The Sufis speak of dying before you die, an initially mysterious dictum that has at least two meanings. The first is a recipe for mystical attainment: "die" to the things of this world (that is, become nonattached) before death does the detaching for you! According to tradition, this discipline elevates the mystic's consciousness while living and assists his salvation after death.

The second meaning, however, is less apparent. It refers to one of the fruits of mystical attainment: the capacity to experience the continuity of consciousness beyond death. If one has experienced this "dying before you die," which has been likened to "the drop joining the ocean," death is no longer an unknown or a source of dread. One has participated in the awareness that extends into the unseen and needs no scientific proof to confirm that life offers a wider spectrum of being than is generally assumed. The mystic who has truly undergone this "death," without becoming mired in either his own delusions or the subtle realms, becomes truly alive.

So far, so good. But there is another common element among the teachings of various religions regarding death. This is the concept of a day of judgment (a la Christianity and Islam), or the weighing of the soul (as in ancient Egyptian religion), or a karmic reckoning (as posited in Hindu and Buddhist teachings). Even if death doesn't mean the end of life per se, it seems to represent a shift in our existence that is shaped by our deeds and frame of mind in this present life.

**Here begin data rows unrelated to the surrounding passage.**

{"compound": "RbN₃(112) (I4/mcm) on a CdSe(11-20) (P6₃mc) substrate", "method": "ML-r²SCAN+rVV10 with HSE06 band edges", "ΔE_v (RbN₃ relative to CdSe) [eV]": -1.0}
{"compound": "BeSiN₂(010) (Pna2₁) on a WSe₂(0001) (P6₃/mmc) substrate", "method": "ML-r²SCAN+rVV10 with HSE06 band edges", "ΔE_v (BeSiN₂ relative to WSe₂) [eV]": -2.3}
{"compound": "ScF₃(100) (Pm-3m) on a LaOF(001) (P4/nmm) substrate", "method": "ML-r²SCAN+rVV10 with HSE06 band edges", "ΔE_v (ScF₃ relative to LaOF) [eV]": -3.4}
{"compound": "Si(100) (Fd-3m) on a SnO(001) (P4/nmm) substrate", "method": "ML-r²SCAN+rVV10 with HSE06 band edges", "ΔE_v (Si relative to SnO) [eV]": -0.2}
{"compound": "InGa₃N₄(010) (Cm) [wurtzite (11-20)] on an IrP₃(100) (Im-3) substrate", "method": "ML-r²SCAN+rVV10 with HSE06 band edges", "ΔE_v (InGa₃N₄ relative to IrP₃) [eV]": -2.1}
{"compound": "Pm-3m KMgF3(110) on Pnma LaBO3(101)", "method": "ML-r²SCAN+rVV10 with HSE06 band edges", "ΔE_v (KMgF₃ relative to LaBO₃) [eV]": -3.0}
{"compound": "BN(100) (F-43m) on a MgSc₂S₄(110) (Fd-3m) substrate", "method": "ML-r²SCAN+rVV10 with HSE06 band edges", "ΔE_v (BN relative to MgSc₂S₄) [eV]": 0.1}
{"compound": "InSe(0001) (R3m) on a BaMoO₄(101) (I4₁/a) substrate", "method": "ML-r²SCAN+rVV10 with HSE06 band edges", "ΔE_v (InSe relative to BaMoO₄) [eV]": 1.2}
{"compound": "P-3m1 La2O3(01-11) on P21 Te2O5(001)", "method": "ML-r²SCAN+rVV10 with HSE06 band edges", "ΔE_v (La₂O₃ relative to Te₂O₅) [eV]": 1.0}
{"compound": "CuInO₂(01-12) (R-3m) on a CuGaS₂(101) (I-42d) substrate", "method": "ML-r²SCAN+rVV10 with HSE06 band edges", "ΔE_v (CuInO₂ relative to CuGaS₂) [eV]": -0.4}
{"compound": "GeSe(001) (Pnma) on a CrN(100) (Fm-3m) substrate", "method": "ML-r²SCAN+rVV10 with HSE06 band edges", "ΔE_v (GeSe relative to CrN) [eV]": 0.1}
{"compound": "CuAlO₂(01-12) (R-3m) on a CuInS₂(110) (I-42d) substrate", "method": "ML-r²SCAN+rVV10 with HSE06 band edges", "ΔE_v (CuAlO₂ relative to CuInS₂) [eV]": -0.7}
{"compound": "Ca₂SiO₄(010) (Pnma) on a ScAl₃N₄(010) (Cm) [wurtzite (11-20)] substrate", "method": "ML-r²SCAN+rVV10 with HSE06 band edges", "ΔE_v (Ca₂SiO₄ relative to ScAl₃N₄) [eV]": -1.2}
{"compound": "Te(10-10) (P3₁21) on a CaTiO₃(100) (Pnma) substrate", "method": "ML-r²SCAN+rVV10 with HSE06 band edges", "ΔE_v (Te relative to CaTiO₃) [eV]": 2.9}
{"compound": "F-43m CdTe(111)B on F-43m CdTe(110)", "method": "ML-r²SCAN+rVV10 with HSE06 band edges", "ΔE_v (film relative to the substrate) [eV]": 0.0}
{"compound": "I4mm Pb2ZrTiO6(110) [perovskite (100)] on P42/mmc PtS(101)", "method": "ML-r²SCAN+rVV10 with HSE06 band edges", "ΔE_v (Pb₂ZrTiO₆ relative to PtS) [eV]": -1.1}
Estimates, from a fitted model

# ML-estimated bulk modulus [GPa]; ML-estimated melting temperature T_m [K]
hexagonal NdNb2Ge (P6_3/mmc) 110, 1908
KPtF3 67, 1017
Pd2Ru4O 260, 1655
Zn1.92Ti1.04Si0.4O3.6 140, 1634
monoclinic Ca0.6Sr0.4ZnSi2O6 (C2/c) 110, 1539
Ge0.96P2Sn0.04Zn 79, 1288
Ru3Cd7 110, 1174
Sm0.08Gd0.92CoO2.968 190, 2022
Mo3Sb6.59Te0.41 110, 1472
O7Tb2Zr2 170, 2527
Ce2Ho2O7 170, 2552
Ge2TeO 29, 803
CaCs3I5 11, 940
PbRe2BaCO11 44, 1082
Ag2Se2 41, 867
La0.18Ca0.82MnO3 180, 1953
Cu3Ti4MgO12 200, 1790
CoFeIn6Ba3Si7 67, 1141
Tl2Te5O13 77, 1044
As8Te3 45, 771
LaSbO4 110, 1971
Cr0.9Ga1.1O3 220, 2190
AgNdO2 100, 1970
Gd2SnO2Se3 66, 1548
OsFeCd2O6 180, 1473
AgSbS1.8Se0.2 30, 765
PtLu6Ca3S14 76, 1742
O7Y2Zr2 170, 2538
EuFe2As1.5P0.5 48, 1426
tetragonal Si0.97Al0.03O1.972H0.016 (P4_2/mnm) 310, 1655
AgHf2MnF11 59, 1080
YTa2Ru2 170, 2119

This is perhaps the real source of our wariness of death, for who doesn't suspect, deep down, that judged by objective standards of moral conduct, we will all come up short? The specter of an eternity of torment in hell can be profoundly discouraging, while the promise of a ticket to heaven may seem about as likely as winning the state lottery. Here too, esoteric teachings offer insights. The soul upon death is said to commence a journey through veils (or bardos or worlds) which prove beguiling in direct proportion to our earthly fixations. Thus the value of prayers for the dead, and the promise of liberation for those who maintain their connectedness with the Absolute.

All of which sounds rather rarified to most of us and still leaves us wondering as to what attitude to take towards our own impending death. Gleeful anticipation seems rather optimistic, yet morbid dread seems self-defeating. My own solution may be naive, but it is the best I have to offer at this point. And that is, unremarkably enough, simply do the best you can and leave the outcome to God's mercy. A life of good deeds that are performed with the intention of eternal felicity may rank no higher in the final estimate than a life of well-meaning mistakes that are sincerely undertaken with no grand goal in mind. I am of the school that assumes, perhaps heretically, that everyone is redeemed in the end - even Satan.

Some of the greatest mystics have taught this and I've come upon no reason to dispute their findings. But ultimately it is an open question. As far as our personal journey goes, the salient point to keep in mind may be the sobering fact that death can come unbidden at any moment. As such it remains a spur, not unlike a high-school "pop quiz," to keep our wits about us and maintain a link with the spiritual life. If death is not the final chapter, then it may just be one stage of a work in progress, and deserves better consideration than a mere fait accompli. We dedicate this issue to that possibility.